WHAT YOU HAVE TO DO:
Output, word for word, the lines of this listing that fall between the line with "study of adsorption" and the line with "Nb3MoCN2 (100) surface", counting both of those lines, and no others.

### ENTRIES SUPPLIED

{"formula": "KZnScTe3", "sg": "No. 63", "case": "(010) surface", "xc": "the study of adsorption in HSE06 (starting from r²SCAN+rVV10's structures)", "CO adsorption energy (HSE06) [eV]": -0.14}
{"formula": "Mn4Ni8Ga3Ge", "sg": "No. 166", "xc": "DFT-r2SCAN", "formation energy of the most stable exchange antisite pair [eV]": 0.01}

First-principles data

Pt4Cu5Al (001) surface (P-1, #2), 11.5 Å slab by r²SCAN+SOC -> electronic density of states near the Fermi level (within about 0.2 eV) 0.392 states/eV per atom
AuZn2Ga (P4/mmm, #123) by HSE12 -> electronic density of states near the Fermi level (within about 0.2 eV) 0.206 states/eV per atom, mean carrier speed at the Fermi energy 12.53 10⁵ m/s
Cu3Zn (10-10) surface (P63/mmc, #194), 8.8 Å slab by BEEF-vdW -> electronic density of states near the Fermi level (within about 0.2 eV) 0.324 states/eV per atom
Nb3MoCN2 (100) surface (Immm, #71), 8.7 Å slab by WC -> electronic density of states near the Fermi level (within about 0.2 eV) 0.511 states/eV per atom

######
### ENTRIES SUPPLIED

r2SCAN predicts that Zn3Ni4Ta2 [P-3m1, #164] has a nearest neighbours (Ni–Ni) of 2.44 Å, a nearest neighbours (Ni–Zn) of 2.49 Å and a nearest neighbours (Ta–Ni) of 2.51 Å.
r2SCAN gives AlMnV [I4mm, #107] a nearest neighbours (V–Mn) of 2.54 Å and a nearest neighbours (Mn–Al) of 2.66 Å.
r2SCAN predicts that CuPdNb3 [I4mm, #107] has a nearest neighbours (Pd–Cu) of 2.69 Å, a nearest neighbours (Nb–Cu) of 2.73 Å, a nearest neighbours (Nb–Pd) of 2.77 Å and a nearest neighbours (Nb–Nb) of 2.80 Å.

######
### ENTRIES SUPPLIED

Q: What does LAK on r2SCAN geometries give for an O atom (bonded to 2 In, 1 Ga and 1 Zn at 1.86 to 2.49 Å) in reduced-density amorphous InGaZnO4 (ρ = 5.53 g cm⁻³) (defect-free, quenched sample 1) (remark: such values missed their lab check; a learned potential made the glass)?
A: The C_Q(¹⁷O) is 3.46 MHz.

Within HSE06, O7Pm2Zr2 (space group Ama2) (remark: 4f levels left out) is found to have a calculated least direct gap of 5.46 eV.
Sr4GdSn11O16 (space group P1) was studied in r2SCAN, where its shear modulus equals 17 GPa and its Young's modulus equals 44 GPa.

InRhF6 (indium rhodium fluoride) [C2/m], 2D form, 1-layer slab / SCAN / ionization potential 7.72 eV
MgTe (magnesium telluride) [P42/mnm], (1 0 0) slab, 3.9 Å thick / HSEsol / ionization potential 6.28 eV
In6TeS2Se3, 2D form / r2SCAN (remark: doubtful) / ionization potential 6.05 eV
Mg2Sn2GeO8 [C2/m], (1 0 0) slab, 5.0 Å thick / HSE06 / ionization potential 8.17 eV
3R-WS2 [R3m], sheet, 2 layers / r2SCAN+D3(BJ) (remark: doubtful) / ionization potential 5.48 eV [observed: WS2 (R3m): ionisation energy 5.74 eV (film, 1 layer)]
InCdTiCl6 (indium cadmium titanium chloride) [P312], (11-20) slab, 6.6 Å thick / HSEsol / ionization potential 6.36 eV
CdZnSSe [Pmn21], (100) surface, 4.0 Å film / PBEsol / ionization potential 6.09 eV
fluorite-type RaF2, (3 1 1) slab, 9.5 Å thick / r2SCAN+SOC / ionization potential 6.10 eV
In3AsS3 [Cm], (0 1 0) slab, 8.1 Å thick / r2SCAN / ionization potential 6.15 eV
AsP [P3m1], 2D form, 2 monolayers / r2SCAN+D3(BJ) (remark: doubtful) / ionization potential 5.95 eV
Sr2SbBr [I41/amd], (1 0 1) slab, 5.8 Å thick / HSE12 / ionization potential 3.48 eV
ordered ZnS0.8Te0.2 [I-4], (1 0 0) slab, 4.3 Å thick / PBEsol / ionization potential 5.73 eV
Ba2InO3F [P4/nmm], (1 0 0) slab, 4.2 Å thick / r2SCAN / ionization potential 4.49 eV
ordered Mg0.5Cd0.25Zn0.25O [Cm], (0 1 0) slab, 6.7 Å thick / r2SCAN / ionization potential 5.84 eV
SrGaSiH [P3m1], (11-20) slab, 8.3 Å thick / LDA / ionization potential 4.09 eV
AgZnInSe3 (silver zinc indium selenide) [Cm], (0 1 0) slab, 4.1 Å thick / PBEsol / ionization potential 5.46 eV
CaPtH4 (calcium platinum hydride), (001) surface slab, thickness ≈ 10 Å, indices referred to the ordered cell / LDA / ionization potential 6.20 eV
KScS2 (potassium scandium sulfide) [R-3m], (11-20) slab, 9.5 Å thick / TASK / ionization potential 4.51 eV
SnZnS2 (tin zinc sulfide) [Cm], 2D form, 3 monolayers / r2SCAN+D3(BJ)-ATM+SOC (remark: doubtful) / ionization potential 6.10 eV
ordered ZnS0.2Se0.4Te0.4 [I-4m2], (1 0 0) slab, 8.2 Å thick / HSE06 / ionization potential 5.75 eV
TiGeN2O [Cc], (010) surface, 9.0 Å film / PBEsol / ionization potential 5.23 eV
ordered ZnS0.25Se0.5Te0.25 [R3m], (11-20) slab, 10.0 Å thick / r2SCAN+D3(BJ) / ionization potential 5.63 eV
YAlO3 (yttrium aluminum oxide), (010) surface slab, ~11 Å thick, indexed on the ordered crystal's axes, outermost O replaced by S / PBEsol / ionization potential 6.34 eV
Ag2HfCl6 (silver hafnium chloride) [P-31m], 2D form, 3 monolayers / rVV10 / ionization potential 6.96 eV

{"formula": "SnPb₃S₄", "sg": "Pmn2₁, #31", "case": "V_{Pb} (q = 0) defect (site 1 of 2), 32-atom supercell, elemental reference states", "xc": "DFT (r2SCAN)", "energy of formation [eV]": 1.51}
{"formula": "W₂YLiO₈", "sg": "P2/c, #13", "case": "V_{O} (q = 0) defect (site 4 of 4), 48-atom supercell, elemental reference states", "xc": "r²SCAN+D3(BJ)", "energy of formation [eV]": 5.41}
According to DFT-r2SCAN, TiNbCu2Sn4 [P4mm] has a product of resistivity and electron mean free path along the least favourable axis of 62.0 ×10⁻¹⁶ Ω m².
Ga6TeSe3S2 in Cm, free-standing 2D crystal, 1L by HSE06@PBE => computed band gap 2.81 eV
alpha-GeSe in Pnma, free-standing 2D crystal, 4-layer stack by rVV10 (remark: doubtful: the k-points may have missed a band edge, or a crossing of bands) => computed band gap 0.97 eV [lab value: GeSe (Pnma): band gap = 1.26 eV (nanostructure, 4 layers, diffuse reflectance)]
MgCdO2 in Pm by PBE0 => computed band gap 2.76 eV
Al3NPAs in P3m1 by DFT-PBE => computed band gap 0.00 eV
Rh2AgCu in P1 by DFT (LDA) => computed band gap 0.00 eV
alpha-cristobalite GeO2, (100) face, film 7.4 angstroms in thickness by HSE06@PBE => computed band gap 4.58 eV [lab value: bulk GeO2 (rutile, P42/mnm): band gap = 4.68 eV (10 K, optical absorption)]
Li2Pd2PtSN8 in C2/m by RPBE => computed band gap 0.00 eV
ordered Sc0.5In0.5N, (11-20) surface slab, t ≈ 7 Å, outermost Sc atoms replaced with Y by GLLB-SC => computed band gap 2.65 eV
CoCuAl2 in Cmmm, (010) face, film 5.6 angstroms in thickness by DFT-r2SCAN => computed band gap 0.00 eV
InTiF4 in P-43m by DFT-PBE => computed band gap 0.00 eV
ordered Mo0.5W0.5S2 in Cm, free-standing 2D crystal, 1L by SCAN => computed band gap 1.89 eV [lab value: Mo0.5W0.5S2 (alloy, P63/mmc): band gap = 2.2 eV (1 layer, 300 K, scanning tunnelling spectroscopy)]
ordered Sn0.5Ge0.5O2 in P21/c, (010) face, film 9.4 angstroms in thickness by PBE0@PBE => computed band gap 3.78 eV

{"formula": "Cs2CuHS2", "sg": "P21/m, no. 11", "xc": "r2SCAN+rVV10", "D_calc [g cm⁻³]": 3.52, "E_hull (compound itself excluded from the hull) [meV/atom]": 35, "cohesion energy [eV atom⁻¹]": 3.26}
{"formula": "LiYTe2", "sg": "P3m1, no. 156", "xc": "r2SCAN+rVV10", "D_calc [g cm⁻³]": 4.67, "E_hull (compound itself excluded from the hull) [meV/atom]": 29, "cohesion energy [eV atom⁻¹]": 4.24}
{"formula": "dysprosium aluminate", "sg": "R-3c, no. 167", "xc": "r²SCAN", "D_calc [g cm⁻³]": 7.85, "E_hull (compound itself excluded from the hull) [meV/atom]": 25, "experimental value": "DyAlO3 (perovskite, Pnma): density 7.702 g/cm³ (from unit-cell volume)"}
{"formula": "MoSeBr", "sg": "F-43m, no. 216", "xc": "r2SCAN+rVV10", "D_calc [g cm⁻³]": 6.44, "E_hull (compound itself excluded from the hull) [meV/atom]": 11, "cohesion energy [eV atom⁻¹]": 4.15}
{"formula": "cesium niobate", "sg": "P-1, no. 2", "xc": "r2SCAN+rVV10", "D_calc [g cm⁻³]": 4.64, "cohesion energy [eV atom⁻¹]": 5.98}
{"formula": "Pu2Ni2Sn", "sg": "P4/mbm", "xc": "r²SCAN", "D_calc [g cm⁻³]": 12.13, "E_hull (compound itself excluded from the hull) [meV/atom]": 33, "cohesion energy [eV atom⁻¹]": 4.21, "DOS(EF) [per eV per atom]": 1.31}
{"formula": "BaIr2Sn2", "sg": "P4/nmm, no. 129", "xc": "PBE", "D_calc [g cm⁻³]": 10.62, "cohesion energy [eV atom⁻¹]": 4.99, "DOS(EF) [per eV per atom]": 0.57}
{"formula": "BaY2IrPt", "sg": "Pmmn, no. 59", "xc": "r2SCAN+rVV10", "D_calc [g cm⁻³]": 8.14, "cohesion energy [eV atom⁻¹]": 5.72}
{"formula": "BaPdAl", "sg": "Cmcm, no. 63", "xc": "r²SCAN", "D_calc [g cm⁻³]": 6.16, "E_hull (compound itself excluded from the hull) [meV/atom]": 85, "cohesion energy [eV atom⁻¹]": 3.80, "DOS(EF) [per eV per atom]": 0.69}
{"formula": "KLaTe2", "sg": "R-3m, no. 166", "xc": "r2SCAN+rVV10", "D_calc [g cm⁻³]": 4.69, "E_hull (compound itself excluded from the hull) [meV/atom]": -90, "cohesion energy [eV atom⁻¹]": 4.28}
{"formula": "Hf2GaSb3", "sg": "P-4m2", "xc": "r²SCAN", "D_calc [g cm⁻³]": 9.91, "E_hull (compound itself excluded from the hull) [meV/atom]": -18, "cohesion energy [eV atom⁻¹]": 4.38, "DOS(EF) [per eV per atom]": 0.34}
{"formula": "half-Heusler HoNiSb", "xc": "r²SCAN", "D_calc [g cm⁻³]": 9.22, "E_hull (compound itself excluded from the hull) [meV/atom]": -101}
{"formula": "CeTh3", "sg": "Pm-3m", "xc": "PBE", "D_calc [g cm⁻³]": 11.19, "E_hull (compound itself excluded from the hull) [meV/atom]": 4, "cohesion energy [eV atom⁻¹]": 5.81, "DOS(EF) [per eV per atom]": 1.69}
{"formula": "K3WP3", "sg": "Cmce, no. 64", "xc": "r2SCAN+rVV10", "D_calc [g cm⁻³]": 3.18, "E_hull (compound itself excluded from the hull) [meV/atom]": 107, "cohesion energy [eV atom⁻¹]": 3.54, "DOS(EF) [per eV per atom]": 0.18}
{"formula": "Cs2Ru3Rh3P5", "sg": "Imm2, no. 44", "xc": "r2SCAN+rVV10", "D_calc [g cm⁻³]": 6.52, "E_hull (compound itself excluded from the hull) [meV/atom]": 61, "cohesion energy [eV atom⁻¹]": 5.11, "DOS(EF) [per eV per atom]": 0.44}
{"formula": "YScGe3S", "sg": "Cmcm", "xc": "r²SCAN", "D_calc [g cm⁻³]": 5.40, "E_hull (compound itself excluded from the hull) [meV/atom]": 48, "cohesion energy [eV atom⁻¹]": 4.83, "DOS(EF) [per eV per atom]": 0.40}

######

ANSWER FOR THIS EXERCISE:
{"formula": "KZnScTe3", "sg": "No. 63", "case": "(010) surface", "xc": "the study of adsorption in HSE06 (starting from r²SCAN+rVV10's structures)", "CO adsorption energy (HSE06) [eV]": -0.14}
{"formula": "Mn4Ni8Ga3Ge", "sg": "No. 166", "xc": "DFT-r2SCAN", "formation energy of the most stable exchange antisite pair [eV]": 0.01}

First-principles data

Pt4Cu5Al (001) surface (P-1, #2), 11.5 Å slab by r²SCAN+SOC -> electronic density of states near the Fermi level (within about 0.2 eV) 0.392 states/eV per atom
AuZn2Ga (P4/mmm, #123) by HSE12 -> electronic density of states near the Fermi level (within about 0.2 eV) 0.206 states/eV per atom, mean carrier speed at the Fermi energy 12.53 10⁵ m/s
Cu3Zn (10-10) surface (P63/mmc, #194), 8.8 Å slab by BEEF-vdW -> electronic density of states near the Fermi level (within about 0.2 eV) 0.324 states/eV per atom
Nb3MoCN2 (100) surface (Immm, #71), 8.7 Å slab by WC -> electronic density of states near the Fermi level (within about 0.2 eV) 0.511 states/eV per atom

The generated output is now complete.